There are two important policies which lie behind many of the above changes – the 1969 Divorce Act and the 1972 Equal Pay Act.

In addition to the above, The New Right believe that overly generous welfare benefits have created an underclass in the UK, and a subsection of this underclass consists of teenage girls who choose to get pregnant in order to get a council house and live a comfortable life on welfare.

Evaluations (of the New Right): In reality, only 2% of single parents are teenagers, which is hardly a significant proportion compared to the overall numbers.

Also, it is not so much the benefits system which is to blame – The money is simply not enough to encourage someone to have a child to get housed – If you are on benefits, whether you have a child or not, you get enough to exist rather than to have a comfortable life. Also, Universal Credit encourages people into work today and the proposed changes to provide childcare for children as young as 9 months should accelerate this trend.

Late Modernism

Late Modern Sociologists argue against Postmodernists. The increase in family diversity is not simply a matter of individuals having more freedom of choice and choosing to live alone or become a single parent, people are forced into these options because of structural changes making life more uncertain.

Firstly, most people don’t choose to live with their parents until they are 30, and most people don’t choose to live in a multigenerational household, they do so because they have to out of economic necessity.

Secondly, most people still want to get married and have children, but fewer people do so because of an increase in ‘risk consciousness’ – There is more uncertainty about what a ‘normal relationship’ is. Changing roles of men and women and changing expectations of relationships and family life result in young people being more reluctant to settle down in a classic long term relationship.

Thirdly, Ulrich Beck also talks about indivdualisation – a new social norm is that our individual desires are more important than social commitments, and this makes marriage less likely. People are more likely to go through a series of monogamous relationships (serial monogamy) – which means cohabiting for a few years and then back to living alone again and then so on.
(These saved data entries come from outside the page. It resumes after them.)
Relaxed crystal structures

BaSi2 (P-3m1), relaxed in r2SCAN+rVV10:
{"group": "P-3m1", "cell": {"a": 4.047, "c": 5.335}, "sites": [["Ba", "1a", 0, 0, 0], ["Si", "2d", "1/3", "2/3", 0.4371]]}

LaHg2 (P6/mmm), relaxed in r2SCAN+rVV10:
{"group": "P6/mmm", "cell": {"a": 5.006, "c": 3.569}, "sites": [["La", "1a", 0, 0, 0], ["Hg", "2d", "1/3", "2/3", 0.5]]}

Ti2Re (P-3m1), relaxed in r2SCAN+rVV10:
{"group": "P-3m1", "cell": {"a": 4.363, "c": 2.815}, "sites": [["Ti", "2d", "1/3", "2/3", 0.2971], ["Re", "1a", 0, 0, 0]]}

CaSi2 (P-3m1), relaxed in r2SCAN+rVV10:
{"group": "P-3m1", "cell": {"a": 3.878, "c": 4.889}, "sites": [["Ca", "1a", 0, 0, 0], ["Si", "2d", "1/3", "2/3", 0.4147]]}

SrSi2 (P-3m1), relaxed in r2SCAN+rVV10:
{"group": "P-3m1", "cell": {"a": 3.971, "c": 5.105}, "sites": [["Sr", "1a", 0, 0, 0], ["Si", "2d", "1/3", "2/3", 0.4242]]}

Relaxed structures: Y2Pd2Pb

Films of Y2Pd2Pb with (100) faces were cut to different thicknesses. Each has the bulk's composition, and bare surfaces. The in-plane lattice was held at the bulk's, and all atoms relaxed.

Y2Pd2Pb (P4/mbm), relaxed in vdW-DF-cx (SIESTA):
{"group": "P4/mbm", "cell": {"a": 7.761, "c": 3.647}, "sites": [["Pb", "2a", 0, 0, 0], ["Pd", "4g", 0.1246, 0.3754, 0], ["Y", "4h", 0.1727, 0.6727, 0.5]]}

The (100) surface of Y2Pd2Pb (P4/mbm), 3.9 Å film, relaxed in vdW-DF-cx (SIESTA):
5
Lattice="7.7618 0 0 0 3.647 0 0 0 15.6673" pbc="T T F"
Pd 0.984 0 6.714
Y 6.405 1.824 6.877
Pb 3.881 0 7.834
Y 1.357 1.824 8.791
Pd 6.778 0 8.953

The (100) surface of Y2Pd2Pb (P4/mbm), 7.7 Å film, relaxed in vdW-DF-cx (SIESTA):
10
Lattice="7.7618 0 0 0 3.647 0 0 0 19.5216" pbc="T T F"
Y 6.43 1.824 6.781
Pd 0.939 0 6.856
Pb 3.861 0 7.709
Pd 6.814 0 8.886
Y 1.361 1.824 9.099
Y 5.242 1.824 10.423
Pd 2.933 0 10.635
Pb 7.742 0 11.812
Pd 4.82 0 12.666
Y 2.549 1.824 12.74

The (100) surface of Y2Pd2Pb (P4/mbm), 11.6 Å film, relaxed in vdW-DF-cx (SIESTA):
15
Lattice="7.7618 0 0 0 3.647 0 0 0 23.3759" pbc="T T F"
Y 6.447 1.824 6.743
Pd 0.971 0 6.851
Pb 3.858 0 7.71
Pd 6.803 0 8.822
Y 1.359 1.824 9.116
Y 5.232 1.824 10.397
Pd 2.949 0 10.661
Pb 0 0 11.688
Pd 4.813 0 12.715
Y 2.53 1.824 12.979
Y 6.402 1.824 14.26
Pd 0.959 0 14.554
Pb 3.904 0 15.665
Pd 6.791 0 16.525
Y 1.315 1.824 16.633

Relaxed structures: MnFeCl4

In a sheet of MnFeCl4, every Cl atom was replaced by F, Br or I. Each began in the structure of MnFeCl4, and the atoms and the in-plane lattice relaxed within its symmetry.

A sheet of MnFeCl4, spin-polarized, relaxed in PBEsol:
6
Lattice="6.1748 0 0 0 3.5313 0 0 0 15.8048" pbc="T T F"
Cl 2.093 0 6.529
Cl 5.098 1.766 6.515
Mn 0 0 7.902
Fe 3.087 1.766 7.902
Cl 4.082 0 9.276
Cl 1.077 1.766 9.29

A sheet of MnFeF4, spin-polarized, relaxed in PBEsol:
6
Lattice="5.6125 0 0 0 3.1867 0 0 0 15.2809" pbc="T T F"
F 1.884 0 6.652
F 4.63 1.593 6.666
Mn 0 0 7.64
Fe 2.806 1.593 7.64
F 3.729 0 8.629
F 0.982 1.593 8.615

A sheet of MnFeBr4, spin-polarized, relaxed in PBEsol:
6
Lattice="6.4767 0 0 0 3.7127 0 0 0 15.9839" pbc="T T F"
Br 2.196 0 6.511
Br 5.354 1.856 6.491
Mn 0 0 7.992
Fe 3.238 1.856 7.992
Br 4.281 0 9.473
Br 1.123 1.856 9.493

A sheet of MnFeI4, spin-polarized, not the ground state, relaxed in PBEsol:
6
Lattice="6.9353 0 0 0 3.9854 0 0 0 16.2517" pbc="T T F"
I 2.35 0 6.524
I 5.737 1.993 6.496
Mn 0 0 8.126
Fe 3.468 1.993 8.126
I 4.585 0 9.728
I 1.198 1.993 9.756

A sheet of MnFeBr4, held on the lattice of MnFeCl4, spin-polarized, relaxed in PBEsol:
6
Lattice="6.1752 0 0 0 3.5309 0 0 0 15.8048" pbc="T T F"
Br 2.086 0 6.347
Br 5.105 1.765 6.314
Mn 0 0 7.902
Fe 3.088 1.765 7.902
Br 4.089 0 9.457
Br 1.07 1.765 9.49
Relaxed structures: WMo3S2Se6

In WMo3S2Se6, one S atom in 6 was replaced by N, Cl or Te. All runs used one cell of 36 atoms, in which the atoms and the lattice relaxed.

WMo3S2Se6 (P-6m2), relaxed in rev-vdW-DF2 (VASP):
{"group": "P-6m2", "cell": {"a": 3.269, "c": 25.751}, "sites": [["Mo", "1c", "1/3", "2/3", 0], ["Mo", "2i", "2/3", "1/3", 0.2549], ["S", "2h", "1/3", "2/3", 0.314], ["Se", "2h", "1/3", "2/3", 0.1888], ["Se", "2i", "2/3", "1/3", 0.0656], ["Se", "2i", "2/3", "1/3", 0.434], ["W", "1d", "1/3", "2/3", 0.5]]}

Cl substituting for S in WMo3S2Se6 (P-6m2), 1 in 6, spin-polarized, relaxed in rev-vdW-DF2 (VASP):
{"group": "P31m", "cell": {"a": 5.664, "c": 25.731}, "sites": [["Cl", "1a", 0, 0, 0.685], ["Mo", "1a", 0, 0, 0], ["Mo", "2b", "1/3", "2/3", 0.9998], ["Mo", "3c", 0, 0.6497, 0.746], ["Mo", "3c", 0, 0.6665, 0.2546], ["S", "1a", 0, 0, 0.3138], ["S", "2b", "1/3", "2/3", 0.3138], ["S", "2b", "1/3", "2/3", 0.6858], ["Se", "1a", 0, 0, 0.1885], ["Se", "1a", 0, 0, 0.8097], ["Se", "2b", "1/3", "2/3", 0.1885], ["Se", "2b", "1/3", "2/3", 0.814], ["Se", "3c", 0, 0.6664, 0.0656], ["Se", "3c", 0, 0.6666, 0.4337], ["Se", "3c", 0, 0.6666, 0.5658], ["Se", "3c", 0, 0.6671, 0.9342], ["W", "1a", 0, 0, 0.4998], ["W", "2b", "1/3", "2/3", 0.4998]]}

Te substituting for S in WMo3S2Se6 (P-6m2), 1 in 6, relaxed in rev-vdW-DF2 (VASP):
{"group": "P31m", "cell": {"a": 5.685, "c": 26.033}, "sites": [["Mo", "1a", 0, 0, 0.002], ["Mo", "2b", "1/3", "2/3", 0.0019], ["Mo", "3c", 0, 0.6572, 0.7508], ["Mo", "3c", 0, 0.6667, 0.2535], ["S", "1a", 0, 0, 0.3118], ["S", "2b", "1/3", "2/3", 0.3119], ["S", "2b", "1/3", "2/3", 0.6921], ["Se", "1a", 0, 0, 0.1883], ["Se", "1a", 0, 0, 0.8132], ["Se", "2b", "1/3", "2/3", 0.1883], ["Se", "2b", "1/3", "2/3", 0.8168], ["Se", "3c", 0, 0.6648, 0.5607], ["Se", "3c", 0, 0.6666, 0.0666], ["Se", "3c", 0, 0.667, 0.9372], ["Se", "3c", 0, 0.6673, 0.4305], ["Te", "1a", 0, 0, 0.6778], ["W", "1a", 0, 0, 0.4959], ["W", "2b", "1/3", "2/3", 0.4954]]}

Finally, Anthony Giddens argues that the typical type of relationship is the ‘pure relationship’… it exists solely to meet the partners’ needs and is likely to continue only so long as it succeeds. Couples stay together because of love, happiness of sexual attraction rather than for tradition or for the sake of the children. In short, we have increased expectations of marriage, and if it doesn’t work for us, then we get a divorce, increasing the amount of single person and single parent and then reconstituted families.

Other Factors Explaining the Increase in Family and Household Diversity

  • Fewer people today are living in couples; there has been a big rise in the number of people living alone, and in 2022 almost three in ten households contained only one person. Half of all one person households are people of pensionable age. Many women in their 70s and 80s live alone simply because there are too few partners available in their age group – women marry men who are older than them and men die younger.
  • The massive expansion in higher education has seen the number of undergraduate students triple since 1970, from 414,000 to well over a million in 2023: this means more young adults are not in work and economically dependent on their parents for longer.

Signposting and related posts

This material is relevant to the families and households module, and a good next post to read would be this:

Evaluating the idea that there is increasing family diversity (part 3 of 3)

The Postmodern Perspective on the Family

More individual freedom and choice means more family and life course diversity.

Postmodernists argue that recent social changes such as increasing social fragmentation, greater diversity and technological changes have made family more a matter of personal choice and as a result families have become more unstable and more diverse.

In postmodern society there is no longer one typical type of family such as the nuclear family, rather there is huge diversity of family types and it is no longer possible to make general theories about the role of the family in society like Functionalists and Marxists have done in the past.

Postmodernity, Social Change and the Family

During the later part of modernity (around 1850-1950) society was clearly structured along social class lines with clear gender norms and the nuclear family formed part of (what at least appeared to be) a stable social structure.

Since the 1950s we have seen a shift to a postmodern society which is more global, fragmented (fractured), culturally diverse, consumerist, media saturated, uncertain and in which individuals have more freedom of choice.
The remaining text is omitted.